■ **Work required**
Set down the material exactly, keeping every line whole.

**********

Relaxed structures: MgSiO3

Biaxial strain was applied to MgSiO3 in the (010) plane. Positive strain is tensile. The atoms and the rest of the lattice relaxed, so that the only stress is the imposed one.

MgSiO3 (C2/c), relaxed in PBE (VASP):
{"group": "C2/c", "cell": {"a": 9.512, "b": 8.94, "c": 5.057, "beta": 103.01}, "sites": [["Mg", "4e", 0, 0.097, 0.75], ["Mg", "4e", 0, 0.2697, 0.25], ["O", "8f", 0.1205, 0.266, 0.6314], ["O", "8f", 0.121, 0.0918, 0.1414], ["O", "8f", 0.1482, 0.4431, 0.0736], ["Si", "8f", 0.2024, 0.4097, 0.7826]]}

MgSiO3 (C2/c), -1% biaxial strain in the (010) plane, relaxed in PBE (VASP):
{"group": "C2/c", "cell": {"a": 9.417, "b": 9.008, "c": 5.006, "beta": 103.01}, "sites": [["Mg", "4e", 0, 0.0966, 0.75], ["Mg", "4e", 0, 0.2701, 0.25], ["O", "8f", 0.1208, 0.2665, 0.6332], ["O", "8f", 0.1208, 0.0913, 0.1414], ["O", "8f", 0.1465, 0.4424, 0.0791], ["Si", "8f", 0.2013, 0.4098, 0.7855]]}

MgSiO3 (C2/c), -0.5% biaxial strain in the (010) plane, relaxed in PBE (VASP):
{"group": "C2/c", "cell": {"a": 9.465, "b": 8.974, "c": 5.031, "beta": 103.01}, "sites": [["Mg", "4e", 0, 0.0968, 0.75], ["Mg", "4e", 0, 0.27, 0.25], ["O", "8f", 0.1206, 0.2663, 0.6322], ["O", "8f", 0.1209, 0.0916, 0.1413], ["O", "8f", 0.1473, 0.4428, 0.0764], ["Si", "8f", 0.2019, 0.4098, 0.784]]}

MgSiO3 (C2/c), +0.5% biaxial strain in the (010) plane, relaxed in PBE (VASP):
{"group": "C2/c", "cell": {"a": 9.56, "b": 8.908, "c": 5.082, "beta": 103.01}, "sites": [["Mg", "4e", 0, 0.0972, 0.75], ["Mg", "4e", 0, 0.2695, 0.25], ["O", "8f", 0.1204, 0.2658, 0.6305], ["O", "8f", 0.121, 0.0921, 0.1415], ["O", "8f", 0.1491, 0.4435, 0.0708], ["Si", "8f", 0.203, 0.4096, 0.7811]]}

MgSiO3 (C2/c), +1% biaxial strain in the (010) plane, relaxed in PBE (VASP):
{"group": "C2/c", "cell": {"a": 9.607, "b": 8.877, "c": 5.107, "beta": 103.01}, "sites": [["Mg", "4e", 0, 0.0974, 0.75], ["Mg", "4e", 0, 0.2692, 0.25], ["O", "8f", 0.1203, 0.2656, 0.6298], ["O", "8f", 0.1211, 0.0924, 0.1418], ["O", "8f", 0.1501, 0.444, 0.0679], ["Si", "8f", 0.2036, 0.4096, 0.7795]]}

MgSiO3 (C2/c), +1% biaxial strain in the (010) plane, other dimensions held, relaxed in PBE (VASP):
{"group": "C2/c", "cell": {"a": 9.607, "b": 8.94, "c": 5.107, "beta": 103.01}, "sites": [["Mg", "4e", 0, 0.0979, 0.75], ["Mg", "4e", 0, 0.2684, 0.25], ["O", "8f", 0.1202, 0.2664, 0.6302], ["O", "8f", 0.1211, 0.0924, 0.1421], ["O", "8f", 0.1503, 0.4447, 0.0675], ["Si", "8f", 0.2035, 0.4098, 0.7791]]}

**********

■ **Exercise response**
Relaxed structures: MgSiO3

Biaxial strain was applied to MgSiO3 in the (010) plane. Positive strain is tensile. The atoms and the rest of the lattice relaxed, so that the only stress is the imposed one.

MgSiO3 (C2/c), relaxed in PBE (VASP):
{"group": "C2/c", "cell": {"a": 9.512, "b": 8.94, "c": 5.057, "beta": 103.01}, "sites": [["Mg", "4e", 0, 0.097, 0.75], ["Mg", "4e", 0, 0.2697, 0.25], ["O", "8f", 0.1205, 0.266, 0.6314], ["O", "8f", 0.121, 0.0918, 0.1414], ["O", "8f", 0.1482, 0.4431, 0.0736], ["Si", "8f", 0.2024, 0.4097, 0.7826]]}

MgSiO3 (C2/c), -1% biaxial strain in the (010) plane, relaxed in PBE (VASP):
{"group": "C2/c", "cell": {"a": 9.417, "b": 9.008, "c": 5.006, "beta": 103.01}, "sites": [["Mg", "4e", 0, 0.0966, 0.75], ["Mg", "4e", 0, 0.2701, 0.25], ["O", "8f", 0.1208, 0.2665, 0.6332], ["O", "8f", 0.1208, 0.0913, 0.1414], ["O", "8f", 0.1465, 0.4424, 0.0791], ["Si", "8f", 0.2013, 0.4098, 0.7855]]}

MgSiO3 (C2/c), -0.5% biaxial strain in the (010) plane, relaxed in PBE (VASP):
{"group": "C2/c", "cell": {"a": 9.465, "b": 8.974, "c": 5.031, "beta": 103.01}, "sites": [["Mg", "4e", 0, 0.0968, 0.75], ["Mg", "4e", 0, 0.27, 0.25], ["O", "8f", 0.1206, 0.2663, 0.6322], ["O", "8f", 0.1209, 0.0916, 0.1413], ["O", "8f", 0.1473, 0.4428, 0.0764], ["Si", "8f", 0.2019, 0.4098, 0.784]]}

MgSiO3 (C2/c), +0.5% biaxial strain in the (010) plane, relaxed in PBE (VASP):
{"group": "C2/c", "cell": {"a": 9.56, "b": 8.908, "c": 5.082, "beta": 103.01}, "sites": [["Mg", "4e", 0, 0.0972, 0.75], ["Mg", "4e", 0, 0.2695, 0.25], ["O", "8f", 0.1204, 0.2658, 0.6305], ["O", "8f", 0.121, 0.0921, 0.1415], ["O", "8f", 0.1491, 0.4435, 0.0708], ["Si", "8f", 0.203, 0.4096, 0.7811]]}

MgSiO3 (C2/c), +1% biaxial strain in the (010) plane, relaxed in PBE (VASP):
{"group": "C2/c", "cell": {"a": 9.607, "b": 8.877, "c": 5.107, "beta": 103.01}, "sites": [["Mg", "4e", 0, 0.0974, 0.75], ["Mg", "4e", 0, 0.2692, 0.25], ["O", "8f", 0.1203, 0.2656, 0.6298], ["O", "8f", 0.1211, 0.0924, 0.1418], ["O", "8f", 0.1501, 0.444, 0.0679], ["Si", "8f", 0.2036, 0.4096, 0.7795]]}

MgSiO3 (C2/c), +1% biaxial strain in the (010) plane, other dimensions held, relaxed in PBE (VASP):
{"group": "C2/c", "cell": {"a": 9.607, "b": 8.94, "c": 5.107, "beta": 103.01}, "sites": [["Mg", "4e", 0, 0.0979, 0.75], ["Mg", "4e", 0, 0.2684, 0.25], ["O", "8f", 0.1202, 0.2664, 0.6302], ["O", "8f", 0.1211, 0.0924, 0.1421], ["O", "8f", 0.1503, 0.4447, 0.0675], ["Si", "8f", 0.2035, 0.4098, 0.7791]]}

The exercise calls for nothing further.